Part 02 - Getting Something to Boot | Building an Operating System for the Raspberry Pi

As with any new project, the best way to get started is to copy a bunch of code from somewhere and get something working, then go back and try to understand the code. I pulled this first batch of code from the OSDev wiki, but I am going to post it here and explain each piece.

If you want to download the code and play with it yourself, see my git repo.

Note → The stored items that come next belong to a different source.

DFT results

We ran r2SCAN+rVV10 on hexagonal Mg3La3RuPd2 [P-62m, No. 189] and found that its mean atomic volume is 23.3 Å3/atom.
When beta-Mn2V2O7 (-2.4% (001) biaxial strain) is calculated with PBEsol (remark: doubtful: it relaxed to a cell whose proportions differ from the given one's by over 8%), the mean atomic volume is 11.7 Å3/atom. Experiment gives unstrained Mn2V2O7 (C2/m) a volume of 12.85 Å³/atom (diffraction).
When Fe5B2 [C2/c] is calculated with SevenNet-l3i5 (machine-learned potential), the mean atomic volume is 9.6 Å3/atom.
When rhombohedral Ru3Ir2Ni2 [R-3m, No. 166] is calculated with MACE-MPA-0 (machine-learned potential), the mean atomic volume is 13.4 Å3/atom.
When VSSe [Cm] is calculated with r2SCAN+D3(BJ), the mean atomic volume is 18.9 Å3/atom.
When monoclinic Sr2IrAl2 [C2/m, No. 12] is calculated with GAM (remark: doubtful: it relaxed to a cell whose proportions differ from the given one's by over 8%), the mean atomic volume is 25.7 Å3/atom.
We ran PET-OMat-S (machine-learned potential) on rhombohedral LaCsSeTe [R3m, No. 160] and found that its mean atomic volume is 40.3 Å3/atom.
We ran r²SCAN on orthorhombic Pt2Ni2AgRu3 [Pmm2, No. 25] and found that its mean atomic volume is 13.7 Å3/atom.
When tetragonal BaPd2Sb2 [I4/mmm, No. 139] is calculated with SG4, the mean atomic volume is 24.0 Å3/atom.
We ran EAM (force field) on full-Heusler Co2FeAl (+2.4% (110) biaxial strain) and found that its mean atomic volume is 12.5 Å3/atom.
We ran HSE06 on tetragonal Ni4IrPdGe2 [P-4m2, No. 115] and found that its mean atomic volume is 12.2 Å3/atom.
We ran PBEsol on orthorhombic LiCuAg3Zn4 [Imm2, No. 44] (+0.5% (010) biaxial strain) and found that its mean atomic volume is 14.4 Å3/atom.
We ran Stillinger-Weber (force field) on orthorhombic Cd2Zn2SeTe3 [Fmm2, No. 42] (ordered Fmm2 structure) and found that its mean atomic volume is 29.5 Å3/atom.
When hexagonal Zr2FeZn3 [P6_3/mmc, No. 194] is calculated with MACE-MPA-0 (machine-learned potential), the mean atomic volume is 16.0 Å3/atom.
When tetragonal ZnS [P4_2/mnm, No. 136] is calculated with Stillinger-Weber (force field), the mean atomic volume is 22.1 Å3/atom. Experiment gives ZnS (P63mc) a volume of 19.81 Å³/atom (diffraction).
When monoclinic Ag7Au [C2/m, No. 12] is calculated with SevenNet-0 (machine-learned potential), the mean atomic volume is 18.1 Å3/atom.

boot.S - The kernel entry point

boot.S is going to be the first thing that the hardware executes in our kernel. This must be done in assembly. When the hardware loads the kernel, it does not set up a C runtime environment. It does not even know what the C runtime environment looks like! This assembly code sets this up so that we can jump to C as soon as possible. Here is the code:

boot.S

.section ".text.boot"

.global _start

_start:
    mrc p15, #0, r1, c0, c0, #5
    and r1, r1, #3
    cmp r1, #0
    bne halt

    mov sp, #0x8000

    ldr r4, =__bss_start
    ldr r9, =__bss_end
    mov r5, #0
    mov r6, #0
    mov r7, #0
    mov r8, #0
    b       2f

1:
    stmia r4!, {r5-r8}

2:
    cmp r4, r9
    blo 1b

    ldr r3, =kernel_main
    blx r3

halt:
    wfe
    b halt

For a line-by-line explanation of this code, see this page

kernel.c - The C code

This file contains the meat of our baby kernel.

The bulk of the code is for setting up the hardware for basic I/O. The I/O is done through the UART hardware, which allows us to send and recieve text data through the serial ports. The only way to take advantage of this on actual hardware is to get a USB to TTL serial cable. Since I don’t have one of those cables, I am going interact with the kernel through the VM until we can get more sophisticated I/O like HDMI out and USB keyboard.

Aside from the hardware setup, there are a few helper functions to abstract away the hardware, and, of course, the main function.

Here is the code:

kernel.c

#include <stddef.h>
#include <stdint.h>

static inline void mmio_write(uint32_t reg, uint32_t data)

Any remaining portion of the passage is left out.